[The task]: Return every line from the one with "In 8.197 7.245 9.149" through the one with "F 3.868 9.735 11.039", inclusive, exactly as it appears below.

[Provided data]:

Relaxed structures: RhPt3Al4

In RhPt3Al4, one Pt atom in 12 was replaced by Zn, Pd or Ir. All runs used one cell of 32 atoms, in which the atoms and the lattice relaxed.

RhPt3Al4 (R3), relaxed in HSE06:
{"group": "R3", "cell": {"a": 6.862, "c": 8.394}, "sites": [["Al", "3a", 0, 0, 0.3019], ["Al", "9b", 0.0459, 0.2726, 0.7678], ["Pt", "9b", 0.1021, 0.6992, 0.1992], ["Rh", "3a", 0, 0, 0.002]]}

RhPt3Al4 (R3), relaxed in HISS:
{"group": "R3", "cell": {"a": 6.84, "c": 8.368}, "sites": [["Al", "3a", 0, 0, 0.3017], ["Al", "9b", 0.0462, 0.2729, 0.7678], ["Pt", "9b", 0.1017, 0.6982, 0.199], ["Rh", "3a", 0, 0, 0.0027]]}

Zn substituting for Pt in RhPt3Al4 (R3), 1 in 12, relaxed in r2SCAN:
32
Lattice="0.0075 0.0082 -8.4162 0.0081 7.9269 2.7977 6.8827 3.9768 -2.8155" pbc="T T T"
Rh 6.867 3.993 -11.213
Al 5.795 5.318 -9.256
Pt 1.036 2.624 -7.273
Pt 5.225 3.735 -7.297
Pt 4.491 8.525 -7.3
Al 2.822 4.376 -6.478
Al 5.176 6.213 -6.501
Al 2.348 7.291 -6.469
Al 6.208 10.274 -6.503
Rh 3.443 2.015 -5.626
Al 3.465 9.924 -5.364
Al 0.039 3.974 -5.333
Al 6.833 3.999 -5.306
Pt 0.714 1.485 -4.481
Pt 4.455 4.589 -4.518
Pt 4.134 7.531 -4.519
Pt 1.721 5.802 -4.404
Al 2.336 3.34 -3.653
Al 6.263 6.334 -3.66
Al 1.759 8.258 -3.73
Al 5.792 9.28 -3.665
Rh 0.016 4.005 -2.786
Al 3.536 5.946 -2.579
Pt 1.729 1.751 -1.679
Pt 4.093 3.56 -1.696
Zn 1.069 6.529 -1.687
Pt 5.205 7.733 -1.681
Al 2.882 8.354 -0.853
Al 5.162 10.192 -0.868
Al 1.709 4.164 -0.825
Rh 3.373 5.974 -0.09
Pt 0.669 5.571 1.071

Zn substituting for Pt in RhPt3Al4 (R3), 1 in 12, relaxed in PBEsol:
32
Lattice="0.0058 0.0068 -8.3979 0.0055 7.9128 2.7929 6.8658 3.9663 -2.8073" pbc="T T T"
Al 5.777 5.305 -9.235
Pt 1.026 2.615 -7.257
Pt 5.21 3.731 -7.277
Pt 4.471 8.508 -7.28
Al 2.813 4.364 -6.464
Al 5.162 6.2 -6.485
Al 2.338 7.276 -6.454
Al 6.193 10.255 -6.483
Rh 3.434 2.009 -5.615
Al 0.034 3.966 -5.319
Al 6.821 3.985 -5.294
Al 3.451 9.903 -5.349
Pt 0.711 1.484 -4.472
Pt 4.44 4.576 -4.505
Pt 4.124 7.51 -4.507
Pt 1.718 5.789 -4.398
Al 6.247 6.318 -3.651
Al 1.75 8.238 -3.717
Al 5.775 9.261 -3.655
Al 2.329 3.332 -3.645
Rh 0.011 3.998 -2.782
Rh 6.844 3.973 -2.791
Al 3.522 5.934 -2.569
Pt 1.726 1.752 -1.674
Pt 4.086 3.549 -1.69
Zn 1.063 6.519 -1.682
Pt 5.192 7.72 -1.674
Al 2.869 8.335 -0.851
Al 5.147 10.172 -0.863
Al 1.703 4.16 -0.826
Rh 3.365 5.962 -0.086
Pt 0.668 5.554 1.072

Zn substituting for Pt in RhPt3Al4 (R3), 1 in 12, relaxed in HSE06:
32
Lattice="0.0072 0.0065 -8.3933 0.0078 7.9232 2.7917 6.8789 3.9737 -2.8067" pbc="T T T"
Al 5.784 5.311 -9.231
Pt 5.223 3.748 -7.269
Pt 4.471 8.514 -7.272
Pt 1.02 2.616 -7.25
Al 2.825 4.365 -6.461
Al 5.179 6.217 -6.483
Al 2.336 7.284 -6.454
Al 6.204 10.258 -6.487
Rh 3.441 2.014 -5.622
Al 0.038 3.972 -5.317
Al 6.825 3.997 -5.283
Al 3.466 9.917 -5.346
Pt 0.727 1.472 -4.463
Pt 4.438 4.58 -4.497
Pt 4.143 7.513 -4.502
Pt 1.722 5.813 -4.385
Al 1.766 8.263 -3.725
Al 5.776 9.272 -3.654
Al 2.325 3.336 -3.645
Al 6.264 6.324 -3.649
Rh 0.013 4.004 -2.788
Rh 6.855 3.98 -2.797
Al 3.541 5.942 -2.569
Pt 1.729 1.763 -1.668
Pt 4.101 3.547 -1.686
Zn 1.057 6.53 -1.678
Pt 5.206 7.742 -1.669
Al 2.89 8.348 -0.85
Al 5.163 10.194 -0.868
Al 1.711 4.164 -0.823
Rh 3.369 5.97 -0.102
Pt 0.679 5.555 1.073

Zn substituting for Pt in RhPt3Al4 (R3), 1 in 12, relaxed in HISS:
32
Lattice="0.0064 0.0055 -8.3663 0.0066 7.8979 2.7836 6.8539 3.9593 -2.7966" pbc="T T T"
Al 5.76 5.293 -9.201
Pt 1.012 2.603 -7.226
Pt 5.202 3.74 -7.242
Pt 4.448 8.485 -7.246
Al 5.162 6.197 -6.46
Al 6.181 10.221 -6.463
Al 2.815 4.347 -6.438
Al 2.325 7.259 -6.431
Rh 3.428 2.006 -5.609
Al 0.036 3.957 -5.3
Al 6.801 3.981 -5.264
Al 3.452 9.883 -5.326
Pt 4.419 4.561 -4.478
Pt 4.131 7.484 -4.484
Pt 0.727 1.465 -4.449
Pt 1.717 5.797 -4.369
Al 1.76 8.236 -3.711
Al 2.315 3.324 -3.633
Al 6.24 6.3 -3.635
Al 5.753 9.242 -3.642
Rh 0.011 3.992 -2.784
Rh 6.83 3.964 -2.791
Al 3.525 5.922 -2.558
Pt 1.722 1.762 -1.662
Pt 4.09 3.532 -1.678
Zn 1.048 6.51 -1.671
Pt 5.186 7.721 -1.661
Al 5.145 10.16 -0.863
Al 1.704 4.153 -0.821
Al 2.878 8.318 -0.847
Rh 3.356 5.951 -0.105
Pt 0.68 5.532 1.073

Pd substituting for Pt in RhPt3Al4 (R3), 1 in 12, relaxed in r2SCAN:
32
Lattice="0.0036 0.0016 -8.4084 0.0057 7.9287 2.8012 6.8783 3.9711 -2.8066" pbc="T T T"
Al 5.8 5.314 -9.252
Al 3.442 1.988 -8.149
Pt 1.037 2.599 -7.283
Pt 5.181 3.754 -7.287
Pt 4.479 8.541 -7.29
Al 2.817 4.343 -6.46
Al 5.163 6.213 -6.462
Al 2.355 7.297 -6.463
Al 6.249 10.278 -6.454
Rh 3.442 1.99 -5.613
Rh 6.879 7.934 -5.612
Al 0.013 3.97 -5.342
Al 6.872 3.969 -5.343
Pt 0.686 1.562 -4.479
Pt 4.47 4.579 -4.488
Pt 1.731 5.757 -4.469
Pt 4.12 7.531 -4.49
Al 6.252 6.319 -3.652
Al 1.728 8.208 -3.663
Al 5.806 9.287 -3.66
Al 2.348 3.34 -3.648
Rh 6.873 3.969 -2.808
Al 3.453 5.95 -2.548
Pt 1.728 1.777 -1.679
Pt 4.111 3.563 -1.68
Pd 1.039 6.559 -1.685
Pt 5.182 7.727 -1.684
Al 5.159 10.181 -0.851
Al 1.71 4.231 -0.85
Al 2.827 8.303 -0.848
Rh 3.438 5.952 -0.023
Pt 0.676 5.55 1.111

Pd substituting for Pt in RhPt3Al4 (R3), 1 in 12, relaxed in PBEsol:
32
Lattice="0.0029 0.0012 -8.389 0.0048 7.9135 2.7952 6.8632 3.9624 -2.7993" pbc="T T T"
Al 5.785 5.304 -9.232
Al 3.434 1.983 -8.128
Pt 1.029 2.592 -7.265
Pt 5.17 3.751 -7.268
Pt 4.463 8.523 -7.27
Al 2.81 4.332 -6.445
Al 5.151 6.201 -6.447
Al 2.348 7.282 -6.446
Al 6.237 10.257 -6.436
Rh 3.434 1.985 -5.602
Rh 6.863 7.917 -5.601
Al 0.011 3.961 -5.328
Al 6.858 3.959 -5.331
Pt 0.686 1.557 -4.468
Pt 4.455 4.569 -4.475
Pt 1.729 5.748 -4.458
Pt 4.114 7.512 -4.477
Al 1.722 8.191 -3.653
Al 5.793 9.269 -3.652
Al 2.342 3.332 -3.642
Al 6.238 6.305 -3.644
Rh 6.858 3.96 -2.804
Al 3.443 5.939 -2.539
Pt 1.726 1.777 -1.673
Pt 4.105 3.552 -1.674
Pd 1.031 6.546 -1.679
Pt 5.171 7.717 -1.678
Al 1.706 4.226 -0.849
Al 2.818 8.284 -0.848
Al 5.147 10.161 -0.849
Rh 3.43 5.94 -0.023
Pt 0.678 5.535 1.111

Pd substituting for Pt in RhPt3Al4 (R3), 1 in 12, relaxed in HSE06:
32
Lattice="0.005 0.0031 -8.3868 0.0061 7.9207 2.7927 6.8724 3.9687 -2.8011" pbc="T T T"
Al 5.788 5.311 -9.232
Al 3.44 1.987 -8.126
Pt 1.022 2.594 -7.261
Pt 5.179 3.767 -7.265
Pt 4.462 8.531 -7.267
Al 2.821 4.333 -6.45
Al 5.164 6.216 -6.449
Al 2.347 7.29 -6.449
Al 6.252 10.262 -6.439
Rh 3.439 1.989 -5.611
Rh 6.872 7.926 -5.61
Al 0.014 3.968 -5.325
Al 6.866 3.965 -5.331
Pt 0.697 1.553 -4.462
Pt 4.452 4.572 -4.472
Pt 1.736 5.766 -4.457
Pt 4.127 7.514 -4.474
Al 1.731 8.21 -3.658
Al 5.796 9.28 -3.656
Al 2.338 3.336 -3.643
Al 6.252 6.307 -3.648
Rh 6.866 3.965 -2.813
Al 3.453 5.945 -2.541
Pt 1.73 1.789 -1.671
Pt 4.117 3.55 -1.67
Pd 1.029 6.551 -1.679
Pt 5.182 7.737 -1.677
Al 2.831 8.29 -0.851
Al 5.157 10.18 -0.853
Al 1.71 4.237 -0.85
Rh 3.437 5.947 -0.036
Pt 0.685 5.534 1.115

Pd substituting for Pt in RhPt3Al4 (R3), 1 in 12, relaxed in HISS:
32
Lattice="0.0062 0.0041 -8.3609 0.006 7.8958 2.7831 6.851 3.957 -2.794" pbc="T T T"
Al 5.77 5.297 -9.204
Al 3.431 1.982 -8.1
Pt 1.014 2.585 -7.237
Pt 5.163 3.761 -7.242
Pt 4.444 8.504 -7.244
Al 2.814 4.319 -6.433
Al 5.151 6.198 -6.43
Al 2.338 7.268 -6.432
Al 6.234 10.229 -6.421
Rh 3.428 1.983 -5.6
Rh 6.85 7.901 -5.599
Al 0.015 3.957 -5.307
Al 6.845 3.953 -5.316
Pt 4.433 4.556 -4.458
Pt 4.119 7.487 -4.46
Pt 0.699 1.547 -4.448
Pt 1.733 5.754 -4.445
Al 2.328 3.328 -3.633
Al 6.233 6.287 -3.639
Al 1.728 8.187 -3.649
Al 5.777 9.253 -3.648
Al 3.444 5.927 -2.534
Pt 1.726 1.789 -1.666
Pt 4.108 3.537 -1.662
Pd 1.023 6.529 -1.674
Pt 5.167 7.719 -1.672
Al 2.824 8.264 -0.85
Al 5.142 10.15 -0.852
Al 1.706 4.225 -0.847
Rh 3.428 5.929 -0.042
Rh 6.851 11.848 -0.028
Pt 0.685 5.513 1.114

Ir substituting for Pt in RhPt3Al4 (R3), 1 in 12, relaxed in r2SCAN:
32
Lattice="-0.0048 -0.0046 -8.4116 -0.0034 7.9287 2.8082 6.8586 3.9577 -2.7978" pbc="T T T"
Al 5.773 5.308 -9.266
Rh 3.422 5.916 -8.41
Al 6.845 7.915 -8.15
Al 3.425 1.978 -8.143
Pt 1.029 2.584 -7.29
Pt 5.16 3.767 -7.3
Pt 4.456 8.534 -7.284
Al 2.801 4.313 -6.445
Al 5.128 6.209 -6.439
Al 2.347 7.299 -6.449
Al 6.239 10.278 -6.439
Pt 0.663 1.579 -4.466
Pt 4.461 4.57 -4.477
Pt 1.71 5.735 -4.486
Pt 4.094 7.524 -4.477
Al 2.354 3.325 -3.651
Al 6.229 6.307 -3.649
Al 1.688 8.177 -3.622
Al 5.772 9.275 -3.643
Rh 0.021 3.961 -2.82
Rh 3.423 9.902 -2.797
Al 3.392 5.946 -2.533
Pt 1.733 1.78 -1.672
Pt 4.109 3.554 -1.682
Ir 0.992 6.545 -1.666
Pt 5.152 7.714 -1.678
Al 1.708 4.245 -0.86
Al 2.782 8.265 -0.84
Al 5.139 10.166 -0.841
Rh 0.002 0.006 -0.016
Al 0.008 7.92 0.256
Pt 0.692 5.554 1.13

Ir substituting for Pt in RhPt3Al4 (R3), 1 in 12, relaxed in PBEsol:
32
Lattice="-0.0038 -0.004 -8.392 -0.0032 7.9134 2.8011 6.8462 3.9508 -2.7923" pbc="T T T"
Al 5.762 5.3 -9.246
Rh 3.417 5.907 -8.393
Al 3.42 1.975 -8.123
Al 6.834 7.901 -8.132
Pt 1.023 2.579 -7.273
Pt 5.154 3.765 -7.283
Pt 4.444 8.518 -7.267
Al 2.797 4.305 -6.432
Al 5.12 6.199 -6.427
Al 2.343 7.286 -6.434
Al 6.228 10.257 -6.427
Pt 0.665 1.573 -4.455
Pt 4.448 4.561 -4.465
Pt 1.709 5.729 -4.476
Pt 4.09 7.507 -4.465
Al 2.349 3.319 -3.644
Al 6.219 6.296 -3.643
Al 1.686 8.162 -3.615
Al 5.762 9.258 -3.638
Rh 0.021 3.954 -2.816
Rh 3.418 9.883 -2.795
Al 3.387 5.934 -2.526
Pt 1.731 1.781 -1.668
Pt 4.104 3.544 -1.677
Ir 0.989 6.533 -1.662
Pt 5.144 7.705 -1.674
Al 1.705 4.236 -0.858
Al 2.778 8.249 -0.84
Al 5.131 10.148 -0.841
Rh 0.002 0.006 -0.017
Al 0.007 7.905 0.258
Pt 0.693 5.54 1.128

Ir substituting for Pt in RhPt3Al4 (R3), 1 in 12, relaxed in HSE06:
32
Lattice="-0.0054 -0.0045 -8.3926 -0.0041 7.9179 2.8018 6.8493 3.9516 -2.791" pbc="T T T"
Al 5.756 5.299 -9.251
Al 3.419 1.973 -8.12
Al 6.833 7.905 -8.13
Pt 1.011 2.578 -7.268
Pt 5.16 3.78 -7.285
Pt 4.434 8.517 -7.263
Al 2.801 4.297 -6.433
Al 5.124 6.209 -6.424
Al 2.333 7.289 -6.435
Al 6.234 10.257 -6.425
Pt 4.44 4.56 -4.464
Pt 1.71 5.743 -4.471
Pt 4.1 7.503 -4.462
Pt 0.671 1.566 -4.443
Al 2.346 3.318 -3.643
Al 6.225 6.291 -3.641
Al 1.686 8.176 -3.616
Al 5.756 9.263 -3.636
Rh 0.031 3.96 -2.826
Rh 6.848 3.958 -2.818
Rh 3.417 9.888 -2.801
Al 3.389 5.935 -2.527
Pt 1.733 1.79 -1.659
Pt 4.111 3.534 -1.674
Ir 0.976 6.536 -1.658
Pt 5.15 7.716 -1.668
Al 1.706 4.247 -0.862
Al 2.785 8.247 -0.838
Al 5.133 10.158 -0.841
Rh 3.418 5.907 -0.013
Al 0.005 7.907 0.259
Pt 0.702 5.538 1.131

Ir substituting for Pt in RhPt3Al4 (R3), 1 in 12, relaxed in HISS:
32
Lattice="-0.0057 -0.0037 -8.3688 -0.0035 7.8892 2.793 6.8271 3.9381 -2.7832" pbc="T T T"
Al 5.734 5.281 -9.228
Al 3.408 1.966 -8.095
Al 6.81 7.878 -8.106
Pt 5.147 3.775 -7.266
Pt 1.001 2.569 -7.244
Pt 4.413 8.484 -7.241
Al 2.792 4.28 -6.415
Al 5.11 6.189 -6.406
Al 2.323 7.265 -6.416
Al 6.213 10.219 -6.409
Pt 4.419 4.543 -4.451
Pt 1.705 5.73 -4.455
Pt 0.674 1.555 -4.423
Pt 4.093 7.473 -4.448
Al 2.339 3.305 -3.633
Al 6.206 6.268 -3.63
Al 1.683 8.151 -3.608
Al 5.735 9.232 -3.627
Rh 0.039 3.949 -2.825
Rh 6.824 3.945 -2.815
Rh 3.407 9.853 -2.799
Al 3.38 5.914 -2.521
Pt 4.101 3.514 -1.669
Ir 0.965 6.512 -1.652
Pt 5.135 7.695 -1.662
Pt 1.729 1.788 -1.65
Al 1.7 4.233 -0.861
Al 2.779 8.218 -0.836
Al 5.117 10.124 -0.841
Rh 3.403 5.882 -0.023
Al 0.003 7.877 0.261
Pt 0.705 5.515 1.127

==

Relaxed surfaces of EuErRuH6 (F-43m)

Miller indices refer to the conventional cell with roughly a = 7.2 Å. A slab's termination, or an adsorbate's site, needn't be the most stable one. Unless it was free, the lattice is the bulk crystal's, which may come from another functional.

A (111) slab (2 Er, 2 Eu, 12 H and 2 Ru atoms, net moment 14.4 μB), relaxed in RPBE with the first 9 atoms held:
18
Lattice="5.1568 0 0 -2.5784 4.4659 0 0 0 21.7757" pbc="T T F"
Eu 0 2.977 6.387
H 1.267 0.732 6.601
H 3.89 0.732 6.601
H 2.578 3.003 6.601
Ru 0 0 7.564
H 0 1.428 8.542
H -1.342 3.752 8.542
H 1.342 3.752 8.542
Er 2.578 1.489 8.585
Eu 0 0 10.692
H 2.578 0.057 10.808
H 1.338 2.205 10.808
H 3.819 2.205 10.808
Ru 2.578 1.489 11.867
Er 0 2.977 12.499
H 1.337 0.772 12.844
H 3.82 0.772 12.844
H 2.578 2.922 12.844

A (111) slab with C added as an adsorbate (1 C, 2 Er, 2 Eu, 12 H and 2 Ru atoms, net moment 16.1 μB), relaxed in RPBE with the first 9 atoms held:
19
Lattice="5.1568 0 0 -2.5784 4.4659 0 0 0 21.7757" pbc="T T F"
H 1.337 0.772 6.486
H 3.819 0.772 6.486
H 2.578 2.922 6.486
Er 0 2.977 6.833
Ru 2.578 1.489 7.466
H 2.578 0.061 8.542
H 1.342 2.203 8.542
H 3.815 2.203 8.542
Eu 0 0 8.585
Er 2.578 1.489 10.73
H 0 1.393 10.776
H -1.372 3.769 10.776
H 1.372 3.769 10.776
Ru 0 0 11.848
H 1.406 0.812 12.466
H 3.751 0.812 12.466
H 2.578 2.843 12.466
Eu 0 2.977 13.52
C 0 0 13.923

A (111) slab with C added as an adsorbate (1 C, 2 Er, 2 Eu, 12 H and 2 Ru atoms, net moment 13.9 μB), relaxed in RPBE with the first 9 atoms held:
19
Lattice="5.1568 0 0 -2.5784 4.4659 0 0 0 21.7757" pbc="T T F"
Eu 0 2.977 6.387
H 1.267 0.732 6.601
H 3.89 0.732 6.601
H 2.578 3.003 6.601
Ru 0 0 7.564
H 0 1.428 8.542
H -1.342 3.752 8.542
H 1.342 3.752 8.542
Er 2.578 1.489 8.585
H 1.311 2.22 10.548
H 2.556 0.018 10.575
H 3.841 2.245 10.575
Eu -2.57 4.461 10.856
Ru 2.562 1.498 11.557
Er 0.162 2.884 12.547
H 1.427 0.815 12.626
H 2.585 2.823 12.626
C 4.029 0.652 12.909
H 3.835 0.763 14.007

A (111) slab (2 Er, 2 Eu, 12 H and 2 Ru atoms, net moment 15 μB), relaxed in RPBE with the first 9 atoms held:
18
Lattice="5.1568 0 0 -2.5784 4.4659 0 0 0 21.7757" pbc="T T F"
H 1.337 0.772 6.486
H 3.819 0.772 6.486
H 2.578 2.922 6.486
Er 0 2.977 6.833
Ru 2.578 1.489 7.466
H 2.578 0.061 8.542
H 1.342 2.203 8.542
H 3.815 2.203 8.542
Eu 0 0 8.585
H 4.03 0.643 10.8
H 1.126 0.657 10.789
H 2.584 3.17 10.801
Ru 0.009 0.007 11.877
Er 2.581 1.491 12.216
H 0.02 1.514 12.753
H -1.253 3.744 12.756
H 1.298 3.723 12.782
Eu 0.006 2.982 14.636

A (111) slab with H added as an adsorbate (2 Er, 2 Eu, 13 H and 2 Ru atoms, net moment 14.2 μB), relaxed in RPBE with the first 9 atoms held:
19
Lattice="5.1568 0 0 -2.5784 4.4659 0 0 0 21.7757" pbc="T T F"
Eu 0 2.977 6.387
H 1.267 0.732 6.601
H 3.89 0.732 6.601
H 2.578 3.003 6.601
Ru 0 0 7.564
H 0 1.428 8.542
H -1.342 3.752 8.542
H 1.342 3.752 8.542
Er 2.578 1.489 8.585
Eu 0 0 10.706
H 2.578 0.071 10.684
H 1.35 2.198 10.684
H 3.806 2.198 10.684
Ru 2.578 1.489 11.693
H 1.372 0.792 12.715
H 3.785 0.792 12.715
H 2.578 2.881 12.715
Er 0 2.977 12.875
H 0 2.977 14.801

---

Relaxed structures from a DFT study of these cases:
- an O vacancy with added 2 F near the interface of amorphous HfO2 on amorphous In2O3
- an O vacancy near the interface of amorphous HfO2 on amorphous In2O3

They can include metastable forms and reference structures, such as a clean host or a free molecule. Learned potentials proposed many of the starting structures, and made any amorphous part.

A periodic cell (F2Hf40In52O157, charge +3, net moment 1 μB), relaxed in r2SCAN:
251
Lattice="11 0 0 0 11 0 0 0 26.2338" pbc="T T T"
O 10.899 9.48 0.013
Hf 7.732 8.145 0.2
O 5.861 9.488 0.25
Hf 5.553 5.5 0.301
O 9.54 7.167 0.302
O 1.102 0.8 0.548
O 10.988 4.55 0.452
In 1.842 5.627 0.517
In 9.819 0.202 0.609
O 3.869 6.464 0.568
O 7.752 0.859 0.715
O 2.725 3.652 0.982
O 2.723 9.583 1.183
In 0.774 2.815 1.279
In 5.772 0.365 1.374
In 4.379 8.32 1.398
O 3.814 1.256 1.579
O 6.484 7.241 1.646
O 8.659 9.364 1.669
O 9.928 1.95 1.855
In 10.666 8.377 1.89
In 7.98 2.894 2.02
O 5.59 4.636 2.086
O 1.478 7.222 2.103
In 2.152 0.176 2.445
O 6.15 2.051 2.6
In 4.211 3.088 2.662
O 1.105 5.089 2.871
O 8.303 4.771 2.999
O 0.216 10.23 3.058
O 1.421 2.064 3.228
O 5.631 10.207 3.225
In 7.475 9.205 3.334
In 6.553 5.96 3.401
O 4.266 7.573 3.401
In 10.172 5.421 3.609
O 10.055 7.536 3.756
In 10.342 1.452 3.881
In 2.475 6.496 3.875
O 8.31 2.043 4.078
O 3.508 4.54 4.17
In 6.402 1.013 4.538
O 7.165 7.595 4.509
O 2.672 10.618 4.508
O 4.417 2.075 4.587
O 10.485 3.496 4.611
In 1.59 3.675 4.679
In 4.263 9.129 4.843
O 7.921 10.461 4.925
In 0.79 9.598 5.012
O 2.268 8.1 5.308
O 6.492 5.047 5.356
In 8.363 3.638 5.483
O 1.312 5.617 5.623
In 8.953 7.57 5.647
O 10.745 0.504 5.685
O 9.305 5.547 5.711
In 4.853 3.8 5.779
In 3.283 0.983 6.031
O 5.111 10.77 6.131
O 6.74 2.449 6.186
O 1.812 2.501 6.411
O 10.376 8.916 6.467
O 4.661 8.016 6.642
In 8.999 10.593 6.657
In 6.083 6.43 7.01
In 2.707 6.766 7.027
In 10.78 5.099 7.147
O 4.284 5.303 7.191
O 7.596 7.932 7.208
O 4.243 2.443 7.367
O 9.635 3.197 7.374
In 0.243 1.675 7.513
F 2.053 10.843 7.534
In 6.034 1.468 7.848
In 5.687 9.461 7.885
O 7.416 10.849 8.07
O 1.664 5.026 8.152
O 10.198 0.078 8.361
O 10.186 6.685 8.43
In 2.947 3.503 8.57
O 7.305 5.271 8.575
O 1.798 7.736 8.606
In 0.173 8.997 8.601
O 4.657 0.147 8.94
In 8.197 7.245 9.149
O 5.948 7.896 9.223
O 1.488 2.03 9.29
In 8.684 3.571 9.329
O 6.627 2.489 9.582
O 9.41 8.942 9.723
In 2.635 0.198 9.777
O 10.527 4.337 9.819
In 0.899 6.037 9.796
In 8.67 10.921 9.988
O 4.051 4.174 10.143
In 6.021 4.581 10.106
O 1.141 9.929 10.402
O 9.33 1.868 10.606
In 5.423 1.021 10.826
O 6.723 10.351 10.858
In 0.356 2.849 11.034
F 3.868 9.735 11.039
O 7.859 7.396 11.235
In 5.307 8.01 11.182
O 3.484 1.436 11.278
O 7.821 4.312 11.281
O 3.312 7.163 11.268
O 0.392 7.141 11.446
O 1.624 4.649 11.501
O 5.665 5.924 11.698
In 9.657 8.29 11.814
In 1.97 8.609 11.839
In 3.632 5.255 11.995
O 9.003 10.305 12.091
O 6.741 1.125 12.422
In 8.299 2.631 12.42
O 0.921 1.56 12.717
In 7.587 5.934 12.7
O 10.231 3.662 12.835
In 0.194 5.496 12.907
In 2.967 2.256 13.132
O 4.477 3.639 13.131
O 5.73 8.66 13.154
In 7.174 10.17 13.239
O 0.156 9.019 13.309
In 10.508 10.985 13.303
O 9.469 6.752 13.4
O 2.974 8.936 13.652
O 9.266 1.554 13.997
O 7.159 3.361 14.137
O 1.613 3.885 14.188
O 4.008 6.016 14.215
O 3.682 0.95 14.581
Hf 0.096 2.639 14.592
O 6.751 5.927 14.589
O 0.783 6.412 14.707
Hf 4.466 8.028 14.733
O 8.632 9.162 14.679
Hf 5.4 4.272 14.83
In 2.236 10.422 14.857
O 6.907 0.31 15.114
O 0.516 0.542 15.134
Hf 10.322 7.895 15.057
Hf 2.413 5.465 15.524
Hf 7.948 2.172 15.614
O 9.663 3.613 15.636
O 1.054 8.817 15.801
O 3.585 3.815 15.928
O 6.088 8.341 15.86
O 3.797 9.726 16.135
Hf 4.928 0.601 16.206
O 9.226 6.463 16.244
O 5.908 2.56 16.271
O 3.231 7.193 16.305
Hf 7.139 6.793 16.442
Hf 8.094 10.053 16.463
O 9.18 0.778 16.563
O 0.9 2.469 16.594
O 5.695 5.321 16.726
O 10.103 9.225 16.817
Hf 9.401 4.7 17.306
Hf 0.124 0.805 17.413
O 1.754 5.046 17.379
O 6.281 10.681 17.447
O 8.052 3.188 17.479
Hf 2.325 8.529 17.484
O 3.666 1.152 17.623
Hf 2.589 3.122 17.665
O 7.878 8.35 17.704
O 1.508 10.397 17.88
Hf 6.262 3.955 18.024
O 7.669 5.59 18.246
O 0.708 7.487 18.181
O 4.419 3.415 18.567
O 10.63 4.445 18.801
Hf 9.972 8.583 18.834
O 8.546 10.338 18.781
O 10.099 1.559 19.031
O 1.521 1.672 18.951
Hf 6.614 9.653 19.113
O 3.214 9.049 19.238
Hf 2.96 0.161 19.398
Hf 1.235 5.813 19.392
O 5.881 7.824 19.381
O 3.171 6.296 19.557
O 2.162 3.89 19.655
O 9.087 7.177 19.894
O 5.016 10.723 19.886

[Answer]:
In 8.197 7.245 9.149
O 5.948 7.896 9.223
O 1.488 2.03 9.29
In 8.684 3.571 9.329
O 6.627 2.489 9.582
O 9.41 8.942 9.723
In 2.635 0.198 9.777
O 10.527 4.337 9.819
In 0.899 6.037 9.796
In 8.67 10.921 9.988
O 4.051 4.174 10.143
In 6.021 4.581 10.106
O 1.141 9.929 10.402
O 9.33 1.868 10.606
In 5.423 1.021 10.826
O 6.723 10.351 10.858
In 0.356 2.849 11.034
F 3.868 9.735 11.039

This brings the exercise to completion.